12.11.2006

And then there was the Christmas Tree...

It's been a few days since I've updated. I realize this and offer no apologies. There are several very good reasons for my lack of updating-ness:

1. I've been too busy reading the entire archives of The Daily Dump. Consequently, I've been too busy feeling inferior to his blogging skillz. This guy is freakin' hi-larious.

2. My once-beloved baby boy Lucky is lucky no more, and is, in fact, giving me enormous amounts of stress. The incessant cruel leaking of the rain water has succeeded in destroying my love for the once magnificent Volkswagen Golf, leaving nothing but a cold, hard block of ice in the interiors of my chest cavity and a big dirty hunk of metal filled with mold-harboring moistened cushions and carpet in my parking space. Lucky, you know you will always have a special place somewhere in the dark recesses of my soul, but until I can manage to get you healed up and fully de-humidified, de-mildew-fied, and de-stank-ified, you will heretofore be known as The Mold-mobile. Or Automoldbile. I haven't decided yet.

3. Scott and I apparently bought the official Most Infuriating Christmas Tree Ever this year. I say this because we brought it home the other night and have since spent longer than I am willing to admit trying to make it work. Myself, I am not opposed to just tossing it over the balcony and rolling it over onto the side of the road despite it being more than 2 weeks before Christmas.

See, first we brought it home. We were quite giddy and excited because we had bought a giant, beautiful tree at a nearby lot...for $20! Twenty freaking dollars, people! There was another tree lot down the road that had a dinky little 4' piece of crap for $45. So we were quite - how do you say? - stoked.

Then, we promptly realized that we had bought an 8' 4" tree to put into our living room. A room which has an 8' ceiling. So we snapped a couple inches off the top. Then we put it into the tree stand, secured the screws, and filled it with water.

Then we realized that we did not get the bottom freshly cut and it would probably turn brown before Christmas Day. So we (and by "we" I mean "Scott") had to unscrew the screws (which, by the way, is a bitch to do), get the damned tree out of the stand, spill tons of water onto our carpet in the process, and drag the bottom end of the tree out onto the balcony to make a fresh cut.

The we realized that we did not have a saw. So we had to go to Home Depot to buy a saw. Incidentally, we made a quick detour at Denny's. I had the Super Slam Extreme Grand Slam. And a hot cocoa. It was delicious. Then we went to Home Depot.

Then we realized that the saw we (meaning "Scott") had purchased had about the same effectiveness on the blasted tree as a used nail file. So we (definitely meaning "Scott") spent the next 30 minutes attacking the Unfortunate Christmas Tree of Doom with a combination of the damned worthless saw, a steak knife, a flat-head screwdriver, a hammer, and heaps of curse words. And we put the tree back in the tree stand and re-tightened the screws.

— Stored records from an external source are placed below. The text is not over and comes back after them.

Values estimated by a neural network.

We ran ML-r2SCAN+rVV10 with HSE06 band edges on a H-on-S substitution (H_{S}) in NbS₃ (P1̄, no. 2) (at the chemical potential limit most favorable to the defect) (remark: further charges may be stable) and found that its formation energy at the VBM for charge state 0 is 1.36 eV.
We ran ML-r2SCAN with HSE06 band edges on Te vacancy in TlAuTe (Pbca) (in the growth that favours it most) (remark: further charges may be stable) and found that its formation energy at the VBM for charge state 0 is 1.32 eV.
When interstitial K in K3ScAs2 (P-1) (in the growth that favours it most) is calculated with ML-r2SCAN+rVV10 with HSE06 band edges (remark: further charges may be stable), the formation energy at the VBM for charge state 0 is 0.91 eV.
We ran ML-r2SCAN with HSE06 band edges on a La vacancy defect (v_{La}) in La₂ZnS₄ (Pnma, no. 62) (at the chemical potential limit most favorable to the defect) (remark: further charges may be stable) and found that its formation energy at the VBM for charge state 0 is 3.41 eV.
We ran ML-r2SCAN with HSE06 band edges on a Mg vacancy defect (v_{Mg}) in MgGeAsP (Cc, no. 9) (at the chemical potential limit most favorable to the defect) (remark: further charges may be stable) and found that its formation energy at the VBM for charge state 0 is 2.78 eV.
When a F-on-Se substitution (F_{Se}) in MgCdTeSe (R3m, no. 160) (at the chemical potential limit most favorable to the defect) is calculated with ML-r2SCAN+rVV10 with HSE06 band edges (remark: further charges may be stable), the formation energy at the VBM for charge state 0 is 2.13 eV.
We ran ML-r2SCAN with HSE06 band edges on Ti on Ta's site in CaBi2Ta2O9 (Cmc21) (in the growth that favours it most) (remark: further charges may be stable) and found that its formation energy at the VBM for charge state 0 is 1.46 eV.
We ran ML-r2SCAN+rVV10 with HSE06 band edges on a Pm-on-Sr substitution (Pm_{Sr}) in Sr₂MgAs₂ (Cmc2₁, no. 36) (at the chemical potential limit most favorable to the defect) (remark: further charges may be stable) and found that its formation energy at the VBM for charge state 0 is 1.04 eV.
We ran ML-r2SCAN+rVV10 with HSE06 band edges on a Cd vacancy defect (v_{Cd}) in Cd₄TeSeS₂ (I4̄2m, no. 121) (at the chemical potential limit most favorable to the defect) (remark: further charges may be stable) and found that its formation energy at the VBM for charge state 0 is 2.24 eV.
We ran ML-r2SCAN+rVV10 with HSE06 band edges on Er on Sn's site in SnS2 (P-3m1) (in the growth that favours it most) (remark: further charges may be stable) and found that its formation energy at the VBM for charge state 0 is 1.83 eV.
We ran ML-r2SCAN+rVV10 with HSE06 band edges on a N-on-As substitution (N_{As}) in RbGe₃As₃ (Pnma, no. 62) (at the chemical potential limit most favorable to the defect) (remark: further charges may be stable) and found that its formation energy at the VBM for charge state 0 is 1.65 eV.
When a F-on-O substitution (F_{O}) in SrTe₃O₈ (P4₂/m, no. 84) (at the chemical potential limit most favorable to the defect) is calculated with ML-r2SCAN with HSE06 band edges (remark: further charges may be stable), the formation energy at the VBM for charge state 0 is 1.30 eV.
When an Al-on-Mg substitution (Al_{Mg}) in MgO (P6₃mc, no. 186) (at the chemical potential limit most favorable to the defect) is calculated with ML-r2SCAN with HSE06 band edges (remark: further charges may be stable), the formation energy at the VBM for charge state 0 is 1.19 eV.
When an O-on-F substitution (O_{F}) in Ba₃ZrF₁₀ (Cmcm, no. 63) (at the chemical potential limit most favorable to the defect) is calculated with ML-r2SCAN with HSE06 band edges (remark: further charges may be stable), the formation energy at the VBM for charge state 0 is 1.80 eV.
When an O-on-P substitution (O_{P}) in ZnSiAsP (Cc, no. 9) (at the chemical potential limit most favorable to the defect) is calculated with ML-r2SCAN with HSE06 band edges (remark: further charges may be stable), the formation energy at the VBM for charge state 0 is 2.70 eV.
We ran ML-r2SCAN with HSE06 band edges on a F-on-O substitution (F_{O}) in LaY₇O₁₂ (C2/c, no. 15) (at the chemical potential limit most favorable to the defect) (remark: further charges may be stable) and found that its formation energy at the VBM for charge state 0 is 0.90 eV.
We ran ML-r2SCAN with HSE06 band edges on the F self-interstitial (Fᵢ) in RaSnF₆ (R3̄, no. 148) (at the chemical potential limit most favorable to the defect) (remark: further charges may be stable) and found that its formation energy at the VBM for charge state 0 is 2.01 eV.
When a Si-on-Ga substitution (Si_{Ga}) in AgZnGaTe₃ (Cm, no. 8) (at the chemical potential limit most favorable to the defect) is calculated with ML-r2SCAN+rVV10 with HSE06 band edges (remark: further charges may be stable), the formation energy at the VBM for charge state 0 is 1.19 eV.
We ran ML-r2SCAN with HSE06 band edges on a Zn antisite on the Ba site (Zn_{Ba}) in BaZn₂(PO₄)₂ (P2₁/c, no. 14) (at the chemical potential limit most favorable to the defect) (remark: further charges may be stable) and found that its formation energy at the VBM for charge state 0 is 1.27 eV.
When the Y self-interstitial (Yᵢ) in Y₄C₃ (I4̄3d, no. 220) (at the chemical potential limit most favorable to the defect) is calculated with ML-r2SCAN with HSE06 band edges (remark: further charges may be stable), the formation energy at the VBM for charge state 0 is 5.99 eV.
We ran ML-r2SCAN with HSE06 band edges on a Sb-on-Te substitution (Sb_{Te}) in Ag₂Ga₂TeS₃ (C2, no. 5) (at the chemical potential limit most favorable to the defect) (remark: further charges may be stable) and found that its formation energy at the VBM for charge state 0 is 1.05 eV.
When a Co-on-Zr substitution (Co_{Zr}) in Na₄ZrMo₄O₁₆ (C2/c, no. 15) (at the chemical potential limit most favorable to the defect) is calculated with ML-r2SCAN with HSE06 band edges (remark: further charges may be stable), the formation energy at the VBM for charge state 0 is 2.17 eV.
When an O vacancy defect (v_{O}) in Cu₂CdTaTeO₃ (Cm, no. 8) (at the chemical potential limit most favorable to the defect) is calculated with ML-r2SCAN with HSE06 band edges (remark: further charges may be stable), the formation energy at the VBM for charge state 0 is 2.07 eV.
When an Al-on-Zn substitution (Al_{Zn}) in Zn₃TeS₂ (Fdd2, no. 43) (at the chemical potential limit most favorable to the defect) is calculated with ML-r2SCAN+rVV10 with HSE06 band edges (remark: further charges may be stable), the formation energy at the VBM for charge state 0 is 1.31 eV.
When a Se vacancy defect (v_{Se}) in Ca₂ZnSe₂S (Cmc2₁, no. 36) (at the chemical potential limit most favorable to the defect) is calculated with ML-r2SCAN with HSE06 band edges (remark: further charges may be stable), the formation energy at the VBM for charge state 0 is 2.28 eV.
When Mo on As's site in CaZn2As2 (P-3m1) (in the growth that favours it most) is calculated with ML-r2SCAN with HSE06 band edges (remark: further charges may be stable), the formation energy at the VBM for charge state 0 is 2.53 eV.
When a N-on-Te substitution (N_{Te}) in ZnMoTeO₆ (P2₁2₁2, no. 18) (at the chemical potential limit most favorable to the defect) is calculated with ML-r2SCAN+rVV10 with HSE06 band edges (remark: further charges may be stable), the formation energy at the VBM for charge state 0 is 4.20 eV.
We ran ML-r2SCAN+rVV10 with HSE06 band edges on a Li-on-Cd substitution (Li_{Cd}) in CdSe (F4̄3m, no. 216) (at the chemical potential limit most favorable to the defect) (remark: further charges may be stable) and found that its formation energy at the VBM for charge state 0 is 1.05 eV.
When a Nb-on-Hf substitution (Nb_{Hf}) in HfSe₂ (P3̄m1, no. 164) (at the chemical potential limit most favorable to the defect) is calculated with ML-r2SCAN+rVV10 with HSE06 band edges (remark: further charges may be stable), the formation energy at the VBM for charge state 0 is 0.69 eV.
We ran ML-r2SCAN with HSE06 band edges on a Na-on-O substitution (Na_{O}) in Sr₁₁Al₁₄O₃₂ (C2, no. 5) (at the chemical potential limit most favorable to the defect) (remark: further charges may be stable) and found that its formation energy at the VBM for charge state 0 is 2.16 eV.
We ran ML-r2SCAN with HSE06 band edges on Sn vacancy in TlAlSnS3 (P21/m) (in the growth that favours it most) (remark: further charges may be stable) and found that its formation energy at the VBM for charge state 0 is 0.68 eV.
When a N-on-O substitution (N_{O}) in V₂Te₂O₉ (P2₁/c, no. 14) (at the chemical potential limit most favorable to the defect) is calculated with ML-r2SCAN with HSE06 band edges (remark: further charges may be stable), the formation energy at the VBM for charge state 0 is 4.08 eV.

Then 4 hours later we realized that the blasted thing was slowly leaning. So we un-screwed the screws, straightened the tree out and re-screwed the screws.

Then yesterday we noticed that the f*ing tree was leaning again, this time in a different direction. So we f*ing un-screwed the screws, straightened the f*ing tree out and f*ing re-screwed the f*ing screws.

Then we both came home this evening, looked at the tree and...you know. So we...you know.

And then after my rage had cooled to room temperature, we finally got the lights and ornaments - purchased at Target, thankyouverymuch - and decorated the blasted tree.

Then we realized that we hadn't bought enough lights.

Then Ysabel gave up and decided that she didn't care if she woke up tomorrow morning to find that the tree had completely toppled over and that it would remain in that position for the next three weeks.

Most Infuriating Christmas Tree Ever, 2006.
Also: Look at Bela sitting on the couch. Notice how his eyes glow with the rage of a thousand wild monkeys at this tree's stubborn refusal to cooperate. He learned that from me.

1 comment:

  1. LOL

    LOL

    LOL

    LOL

    LOL @ your tree story.

    I got my 6'+ tree ($20!) and ornaments at Target! Yay Target!